Tuesday, April 21, 2009

Should someone crash the pot party?

I'm not so naive to think that pot smoking and underage drinking doesn't happen on college campuses. But I was surprised by the "whatever" attitude from Skidmore College and the Saratoga Springs Police Department concerning the April 20 party at which about a hundred students openly smoked marijuana from joints and bongs. Would they have done the same if it was beer being consumed? What would a parent there for admitted students day think? Forty-thousand-plus in tuition, up in smoke? I'll be looking into this more for an editorial for Sunday's Saratogian. Your thoughts?

Tuesday, April 7, 2009

Colin Powell and when to follow the leader

My husband and I went this weekend to Colgate University, where our son Joe is a freshman, because Colin Powell was a guest speaker.
Powell's one hour in a packed field house was interesting if a bit rambling. He talked about what it's like being a relatively ordinary citizen after being a VIP who had gotten used to literally receiving the red carpet treatment, about public service and about leadership.
However, he didn't just talk about leaders. He emphasized that it's the "followers" who get the job done, and that these people need direction and deserve recognition.
He didn't get into any heavy or specific issues, like what he told President Bush about going to war in Iraq.
But the general did address, in general terms, how a person can reconcile disagreeing with his boss's course of action. First, he said, it is the person's obligation to give his honest opinion. Then it is the person's obligation to abide by the boss's decision, whether he agrees with it or not, or to step down if he finds the decision morally repugnant.

Monday, April 6, 2009

The unexpected side to localizing a big news story

On the morning of Friday, April 3, my brother called to tell me he'd just received a cell phone call from his daughter Leslie saying police evacuated the house she shares with other Binghamton University students because of a hostage situation and shooting going on next door. She and her housemates were OK; they were all at a diner out of harm's way. The incident hadn't even made the news yet. Could I find out anything more?

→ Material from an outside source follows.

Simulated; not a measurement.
{"formula": "NaLaRu2O8", "space_group": "P1", "property": "effective masses", "method": {"name": "r²SCAN without spin–orbit coupling or phonons, as the bare bands' conductivity masses, averaged over each edge's carriers at 300 K", "program": "The DFT code and BoltzTraP2 26.3.1"}, "notes": ["A carrier's mass is the harmonic mean over directions.", "The distance to the next band is the least at one k-point, among the states within 0.1 eV of the edge.", "The moments are held in their order, which a real crystal may have lost at 300 K. Another order, even of nearly the same energy, can halve or double a heavy mass.", "The remaining notes are on the crystal's structure and ground state.", "r²SCAN can choose the wrong magnetic order, or give one to a crystal that really has none."], "caution": "Some of these results are doubtful; see the notes after them.", "structure": {"cell": {"a": 5.103, "b": 5.423, "c": 6.794, "alpha": 111.37, "beta": 110.34, "gamma": 94}, "sites": [["Na", "1a", 0, 0, 0], ["La", "1a", 0.2381, 0.7355, 0.4747], ["Ru", "1a", 0.4701, 0.483, 0.9494], ["Ru", "1a", 0.7572, 0.2695, 0.5321], ["O", "1a", 0.1699, 0.5852, 0.7816], ["O", "1a", 0.3115, 0.4495, 0.1408], ["O", "1a", 0.4026, 0.0518, 0.3477], ["O", "1a", 0.5244, 0.1514, 0.8354], ["O", "1a", 0.6243, 0.5465, 0.6893], ["O", "1a", 0.7875, 0.7268, 0.1459], ["O", "1a", 0.8645, 0.3185, 0.3286], ["O", "1a", 0.9181, 0.0335, 0.6304]], "relaxed_in": "r²SCAN", "starting_structure": "a calculated one from the Alexandria database"}, "values": {"electron_mass_mₑ": 25, "electron_masses_by_direction_mₑ": {"at 18° from b": 16, "at 9° from the normal to the ab plane": 32, "at 16° from a": 37}, "electron_density_of_states_mass_mₑ": 20, "effective_density_of_conduction_states_at_300_K_per_cm3": 2.2e+21, "distance_to_the_next_conduction_band_of_its_spin_eV": 0.02, "hole_mass_mₑ": 16, "hole_masses_by_direction_mₑ": {"at 8° from [111]": 11, "at 19° from [10−1]": 14, "at 15° from [1−11]": 27}, "hole_density_of_states_mass_mₑ": 11, "effective_density_of_valence_states_at_300_K_per_cm3": 9.7e+20, "distance_to_the_next_valence_band_of_its_spin_eV": 0.01}, "ground_state": {"method": "r²SCAN", "program": "dft", "energy_above_hull_meV_per_atom": 42, "magnetic_order": "antiferromagnetic"}, "notes_on_the_results": {"notes": ["HSE06 puts a band edge in another valley, so the masses may differ from these.", "The gap of these bands, 1.14 eV, is well under HSE06's, 2.46, so their edges may be other states than the real ones, or have other shapes.", "The magnetic cell is twice as large as the crystal's primitive cell. That folds the bands, so the next band can be the same one, brought from another wavevector.", "The remaining notes are on the crystal's structure and ground state.", "The crystal's relaxation began in space group I-4 with 12 atoms in the primitive cell, and didn't keep that symmetry.", "Without a U, the gap in r²SCAN of a compound with moments on an open d shell can be several times too narrow.", "The ground state leaves out spin–orbit coupling, which is strong on Ru, and can change or remove the moments, and with them the order and any gap."], "on_the_method": {"known_error": "We have no test on magnets or on bands as narrow as its electrons' and holes', whose masses depend strongly on the functional, and whose real carriers often hop as small polarons."}}, "run_times": {"this_property": ["r²SCAN single point with band energies, 5 runs (24 atoms, 128 k-points, spin-polarised): from 30 s (bands at 86 k-points) to 4.9 min (bands at 320 k-points) on 16 vCPUs, summing to 12 min.", "BoltzTraP2, band interpolation and Boltzmann transport (24 atoms, 16 bands, 342 irreducible k-points): 10 s on 4 vCPUs (AMD EPYC).", "Together these used 3.1 vCPU-hours."]}}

I called the Albany Associated Press bureau and Chris Carola, a former member of the Saratogian staff and a local resident, answered. The news was breaking right now; he didn't know anything more yet than we did. Could he have my niece's phone number? Sure. So long as she is safe and she doesn't mind a call, that's a good way to give the story a human voice, a local voice, with whatever bits of information and observations she might have.

Little did I realize that this initial contact would unleash a flood of calls to her and her family from local and national print, broadcast and online media. I'm not sure my sister-in-law has forgiven me. Googling my niece's name and Binghamton brings up 12,100 entries.

I was out of town Friday night when a college friend called my cell phone: "Hey, does your brother have a daughter in Binghamton?" "Yes, she's OK." "I know, I saw it on Yahoo."

On Sunday I was breaking a sweat at the Y when I noticed the Capital News 9 reporting promoting a story for after the break about a young Slingerlands woman who lived next door to the shooting in Binghamton. I realized the reporter was standing in front of my brother's house. I grabbed my cell phone. "Your house is on channel 9." "Thirteen, too," he replied. "I tried to tell them the story isn't about us."

After the break, I watched my niece talk about how she and her housemates evacuated in their pajamas (it was after 10 a.m., you can tell they were college students), what a nice neighborhood it was, and positive things about the community and the college. She didn't make it about her. It was well-edited, for my brother told me later they were there a very long time. Or maybe it just seemed like a long time.

The shootings were horrific. I am so grateful my loved one was never in danger. And I appreciate that she and my brother and sister-in-law were willing to be interviewed, over and over. People are hungry for information, so even a peripheral view from a next-door neighbor means something. Besides, it brings a story home to know that someone you might know lived right next door.